Previously, the NCAA mandated conferences that did not play full round-robin schedules break up into divisions. The idea was to instill competitive balance. If a team could not play everyone in the conference, it could at least play everyone in a given division. The winners of the two divisions would then meet for a conference championship.
But in practice, this model was criticized. The divisions were often not competitively balanced. So conference championship games would often feature one highly ranked team with one loss and another team unranked with multiple losses.
The Big Ten East division last year, for example, featured Michigan, Ohio State and Michigan State (all with at least seven conference wins and 11 wins overall). While the West division had only one team with seven conference wins and none with more than a 10-win season.
In the Pac-12, the championship game has not been played between the two best teams in five out of the last 10 years.
In 2011, the two teams the highest winning percentage were No. 4 Stanford and No. 9 Oregon. But, because of the divisional model, the championship game featured an unranked UCLA out of the South Division and Oregon out of the North.
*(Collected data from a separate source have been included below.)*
Computed values

[PBE+D3(BJ)] PdPbBi [I4mm]: mean atomic volume = 24.0 A^3/atom
[PET-MAD-S 1.6 (machine-learned potential)] ZrSi3Ge4 [Pm, no. 6]: mean atomic volume = 19.4 A^3/atom
[SevenNet-l3i5 (machine-learned potential)] Ge2ZrNbO6 [Pmm2, no. 25]: mean atomic volume = 14.4 A^3/atom
[LDA] ScCdInO4 [R3m], at 10 GPa: mean atomic volume = 12.5 A^3/atom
Simulation summary

Ag5In [No. 189] by MACE-MPA-0 (machine-learned potential) => Voigt–Reuss–Hill shear modulus 22.34 GPa, polycrystalline Young's modulus (Hill) 60.58 GPa, elastic constant C11 100.8 GPa, elastic constant C12 62.55 GPa, elastic constant C13 47.60 GPa, elastic constant C33 114.0 GPa
BaSrCaAs2 [No. 36] by PET-OMAD-S+D3(BJ) (machine-learned potential) (remark: doubtful: it relaxed to a cell whose proportions differ from the given one's by over 8%) => Voigt–Reuss–Hill shear modulus 20.72 GPa, polycrystalline Young's modulus (Hill) 52.10 GPa, Hill-averaged Poisson ratio 0.257, polycrystalline longitudinal sound velocity 3.736 km s⁻¹, polycrystalline shear wave velocity 2.137 km s⁻¹, Debye temperature derived from elastic moduli 226.6 K
BaHgGa2Al [No. 119] by PET-MAD-S 1.6 (machine-learned potential) => Voigt–Reuss–Hill shear modulus 31.53 GPa, polycrystalline Young's modulus (Hill) 77.81 GPa, elastic constant C11 84.56 GPa, elastic constant C12 22.89 GPa, elastic constant C13 35.17 GPa, elastic constant C33 84.01 GPa
MoRhCu2 [No. 123] by PET-MAD-S 1.6 (machine-learned potential) (remark: doubtful: the cell is unstable against strain in DFT) => Voigt–Reuss–Hill shear modulus 36.25 GPa, polycrystalline Young's modulus (Hill) 102.0 GPa, elastic constant C11 240.7 GPa, elastic constant C12 221.5 GPa, elastic constant C13 145.7 GPa, elastic constant C33 190.4 GPa
MgPdAu6 [I4/mmm] by EAM (force field) => Voigt–Reuss–Hill shear modulus 28.15 GPa, polycrystalline Young's modulus (Hill) 79.34 GPa, elastic constant C11 162.9 GPa, elastic constant C12 136.1 GPa, elastic constant C13 136.4 GPa, elastic constant C33 166.8 GPa
La2SnSe [No. 166] by PET-OMat-S (machine-learned potential) => Voigt–Reuss–Hill shear modulus 21.72 GPa, polycrystalline Young's modulus (Hill) 57.23 GPa, elastic constant C11 76.14 GPa, elastic constant C12 35.98 GPa, elastic constant C13 43.85 GPa, elastic constant C33 70.08 GPa
YHS2 [No. 31] by MACE-MPA-0+D3(BJ) (machine-learned potential) => Voigt–Reuss–Hill shear modulus 17.32 GPa, polycrystalline Young's modulus (Hill) 42.90 GPa, maximum phonon frequency at Γ (simulation cell) 2525 cm^-1, Hill-averaged Poisson ratio 0.239
Sc4Ag4Al3In [No. 44] by PET-OMat-S (machine-learned potential) => Voigt–Reuss–Hill shear modulus 40.54 GPa, polycrystalline Young's modulus (Hill) 103.7 GPa, maximum phonon frequency at Γ (simulation cell) 295.3 cm^-1, ScAgIn–ScAgAl mixing energy (P-6m2 endmembers as reference) 4.046 meV per atom, Hill-averaged Poisson ratio 0.279, polycrystalline longitudinal sound velocity 4.818 km s⁻¹
Sc2Rh3In2 [No. 166] by MACE-MPA-0 (machine-learned potential) => Voigt–Reuss–Hill shear modulus 47.09 GPa, polycrystalline Young's modulus (Hill) 123.8 GPa, elastic constant C11 180.9 GPa, elastic constant C12 80.13 GPa, elastic constant C13 75.29 GPa, elastic constant C33 176.6 GPa
antiperovskite Ca3SnO [No. 221] by PET-OMAD-S (machine-learned potential) => Voigt–Reuss–Hill shear modulus 46.12 GPa, polycrystalline Young's modulus (Hill) 110.0 GPa, elastic constant C11 109.2 GPa, elastic constant C12 34.59 GPa, elastic constant C44 53.13 GPa, Hill-averaged Poisson ratio 0.192
TaWCN [No. 31] by MACE-MPA-0 (machine-learned potential) (remark: doubtful: it relaxed to a cell whose proportions differ from the given one's by over 8%) => Voigt–Reuss–Hill shear modulus 106.8 GPa, polycrystalline Young's modulus (Hill) 278.6 GPa, Hill-averaged Poisson ratio 0.305, polycrystalline longitudinal sound velocity 4.961 km s⁻¹, polycrystalline shear wave velocity 2.629 km s⁻¹, Debye temperature derived from elastic moduli 399.5 K
Zn5Hg3S8 [P3m1] by PET-OMat-S (machine-learned potential) => Voigt–Reuss–Hill shear modulus 24.32 GPa, polycrystalline Young's modulus (Hill) 64.14 GPa, elastic constant C11 87.07 GPa, elastic constant C12 42.77 GPa, elastic constant C13 38.72 GPa, elastic constant C33 120.3 GPa
CdZn5S4Te2 [No. 8] by Stillinger-Weber (force field) => Voigt–Reuss–Hill shear modulus 33.29 GPa, polycrystalline Young's modulus (Hill) 88.22 GPa, Hill-averaged Poisson ratio 0.325, polycrystalline longitudinal sound velocity 5.165 km s⁻¹, polycrystalline shear wave velocity 2.629 km s⁻¹, Debye temperature derived from elastic moduli 305.6 K
NaScTiPbO6 [R3] by PBEsol => Voigt–Reuss–Hill shear modulus 61.13 GPa, polycrystalline Young's modulus (Hill) 159.5 GPa, elastic constant C11 249.0 GPa, elastic constant C12 113.9 GPa, elastic constant C13 79.50 GPa, elastic constant C33 196.1 GPa
Nb4Ni [Fmmm] by PET-OMat-S (machine-learned potential) => Voigt–Reuss–Hill shear modulus 47.09 GPa, polycrystalline Young's modulus (Hill) 129.6 GPa, Hill-averaged Poisson ratio 0.377, polycrystalline longitudinal sound velocity 5.290 km s⁻¹, polycrystalline shear wave velocity 2.354 km s⁻¹, Debye temperature derived from elastic moduli 308.6 K
TaNbBi2O10 [No. 38] by SevenNet-0 (machine-learned potential) => Voigt–Reuss–Hill shear modulus 17.21 GPa, polycrystalline Young's modulus (Hill) 44.35 GPa, Hill-averaged Poisson ratio 0.289, polycrystalline longitudinal sound velocity 3.332 km s⁻¹, polycrystalline shear wave velocity 1.816 km s⁻¹, Debye temperature derived from elastic moduli 224.6 K
MgCd3SeS3 [No. 38] by MACE-MPA-0 (machine-learned potential) => Voigt–Reuss–Hill shear modulus 14.42 GPa, polycrystalline Young's modulus (Hill) 39.36 GPa, maximum phonon frequency at Γ (simulation cell) 281.3 cm^-1, Hill-averaged Poisson ratio 0.364, polycrystalline longitudinal sound velocity 4.008 km s⁻¹, polycrystalline shear wave velocity 1.851 km s⁻¹
CsCl-type CsI [Pm-3m] by LDA => Voigt–Reuss–Hill shear modulus 10.19 GPa, polycrystalline Young's modulus (Hill) 25.51 GPa, elastic constant C11 29.86 GPa, elastic constant C12 10.76 GPa, elastic constant C44 10.64 GPa; vs experimental value: shear modulus 7.2 GPa, Young's modulus 18 GPa (cubic, 293 K, polycrystal average from single-crystal data), C11 24.46 GPa (CsCl type, single crystal, 298 K), C12 6.7 GPa (300 K), C44 6.29 GPa (CsCl type, single crystal, 298 K, adiabatic)
SrAg2SnSi [No. 107] by PET-OMAD-S (machine-learned potential) => Voigt–Reuss–Hill shear modulus 30.37 GPa, polycrystalline Young's modulus (Hill) 79.05 GPa, elastic constant C11 109.4 GPa, elastic constant C12 26.43 GPa, elastic constant C13 56.91 GPa, elastic constant C33 103.4 GPa
In2GaAlSb3P [No. 8] by SevenNet-l3i5 (machine-learned potential) => Voigt–Reuss–Hill shear modulus 19.20 GPa, polycrystalline Young's modulus (Hill) 50.33 GPa, maximum phonon frequency at Γ (simulation cell) 307.4 cm^-1, Hill-averaged Poisson ratio 0.310, empirically predicted hardness HV 2.900 GPa, polycrystalline longitudinal sound velocity 3.781 km s⁻¹
CuNi4Al5 [No. 123] by PET-OMat-S (machine-learned potential) => Voigt–Reuss–Hill shear modulus 66.49 GPa, polycrystalline Young's modulus (Hill) 173.5 GPa, elastic constant C11 189.5 GPa, elastic constant C12 130.0 GPa, elastic constant C13 127.1 GPa, elastic constant C33 187.6 GPa
CuScAl4O8 [No. 160] by SevenNet-0 (machine-learned potential) => Voigt–Reuss–Hill shear modulus 80.16 GPa, polycrystalline Young's modulus (Hill) 211.1 GPa, elastic constant C11 303.3 GPa, elastic constant C12 129.4 GPa, elastic constant C13 129.0 GPa, elastic constant C33 348.7 GPa
GeSi4C4Sn [No. 156] by PET-OMat-S (machine-learned potential) => Voigt–Reuss–Hill shear modulus 56.47 GPa, polycrystalline Young's modulus (Hill) 149.1 GPa, elastic constant C11 200.4 GPa, elastic constant C12 95.11 GPa, elastic constant C13 105.3 GPa, elastic constant C33 239.6 GPa
CaLiAs [No. 139] by HSE06 => Voigt–Reuss–Hill shear modulus 24.95 GPa, polycrystalline Young's modulus (Hill) 62.94 GPa, elastic constant C11 104.5 GPa, elastic constant C12 19.19 GPa, elastic constant C13 12.21 GPa, elastic constant C33 99.95 GPa
In2GaSe3 [No. 12] by PET-OMat-S+D3(BJ) (machine-learned potential) => Voigt–Reuss–Hill shear modulus 14.52 GPa, polycrystalline Young's modulus (Hill) 36.41 GPa, maximum phonon frequency at Γ (simulation cell) 256.5 cm^-1, GaSe–InSe mixing energy (C2/m endmembers as reference) 5.074 meV per atom, Hill-averaged Poisson ratio 0.253
La6SbAs2Te3 [C2/m] by PET-MAD-S 1.6 (machine-learned potential) => Voigt–Reuss–Hill shear modulus 29.03 GPa, polycrystalline Young's modulus (Hill) 74.45 GPa, maximum phonon frequency at Γ (simulation cell) 153.4 cm^-1, La2AsTe–La2SbTe mixing energy (P4/mmm endmembers as reference) -3.842 meV per atom, Hill-averaged Poisson ratio 0.282, polycrystalline longitudinal sound velocity 3.901 km s⁻¹
HfInN2 [P4/mmm] by PET-OMAD-S (machine-learned potential) => Voigt–Reuss–Hill shear modulus 90.76 GPa, polycrystalline Young's modulus (Hill) 237.5 GPa, maximum phonon frequency at Γ (simulation cell) 506.3 cm^-1, HfN–InN mixing energy (Fm-3m endmembers as reference) 162.1 meV per atom, Hill-averaged Poisson ratio 0.308, polycrystalline longitudinal sound velocity 5.470 km s⁻¹
ZrPtCoAl [No. 216] by PET-OMat-S (machine-learned potential) (remark: not the ground state) => Voigt–Reuss–Hill shear modulus 42.07 GPa, polycrystalline Young's modulus (Hill) 115.7 GPa, elastic constant C11 188.7 GPa, elastic constant C12 137.0 GPa, elastic constant C44 58.31 GPa, Hill-averaged Poisson ratio 0.375
AlInGa2O4F4 [No. 38] by PBEsol => Voigt–Reuss–Hill shear modulus 49.27 GPa, polycrystalline Young's modulus (Hill) 130.3 GPa, maximum phonon frequency at Γ (simulation cell) 738.7 cm^-1, AlGa3O4F4–AlIn3O4F4 mixing energy (P3m1 endmembers as reference) 26.40 meV per atom, Hill-averaged Poisson ratio 0.322, polycrystalline longitudinal sound velocity 6.243 km s⁻¹
AgCuCdSnTe4 [I-4] by MACE-MPA-0 (machine-learned potential) => Voigt–Reuss–Hill shear modulus 12.46 GPa, polycrystalline Young's modulus (Hill) 33.65 GPa, elastic constant C11 47.87 GPa, elastic constant C12 34.21 GPa, elastic constant C13 32.15 GPa, elastic constant C33 45.17 GPa
GaAl4N2As3 [R3m] by PET-OMat-S (machine-learned potential) => Voigt–Reuss–Hill shear modulus 35.24 GPa, polycrystalline Young's modulus (Hill) 92.87 GPa, elastic constant C11 119.2 GPa, elastic constant C12 62.10 GPa, elastic constant C13 53.91 GPa, elastic constant C33 199.1 GPa
Sn5Si7 [P3m1] by PET-OMAD-S (machine-learned potential) => Voigt–Reuss–Hill shear modulus 24.46 GPa, polycrystalline Young's modulus (Hill) 64.58 GPa, elastic constant C11 96.48 GPa, elastic constant C12 39.34 GPa, elastic constant C13 38.80 GPa, elastic constant C33 112.9 GPa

Similarly, in 2012, No. 5 Oregon was left out of the championship game because of the divisions.
Under the new format, Utah would not have been in the 2018 Pac-12 title game. That matchup would have featured Washington and Washington State. The 2019 and 2021 conference championships games, both featuring Utah, would not have been changed under the new model.
“Today’s decision… immediately increases both fan interest in, and the media value of, our Football Championship Game,” Kliavkoff said.
The Big 12, which will house BYU in 2023, has not had divisions in football. The conference was small enough to play a round-robin schedule, so the two teams with the highest conference winning percentage have always met in the championship.
That said, with the Big 12 adding four teams starting in 2023, this move will allow the conference to avoid splitting into divisions once it gets too large to play a round-robin. The conference has discussed the possibility of splitting into pods once it expands to 14 teams.
The lack of divisions will also affect scheduling for every conference. Because teams had to play every team in their division every year, it meant that teams in opposing divisions would only meet once every few seasons. Many in-conference rivalries went dormant because of it.
Now conferences will be able to schedule more freely with-in conference and there won’t long periods of time between schools seeing each other.
The Big 12, which has not yet decided on a scheduling model yet, has discussed teams have a few permanent rivals and then a few rotating games.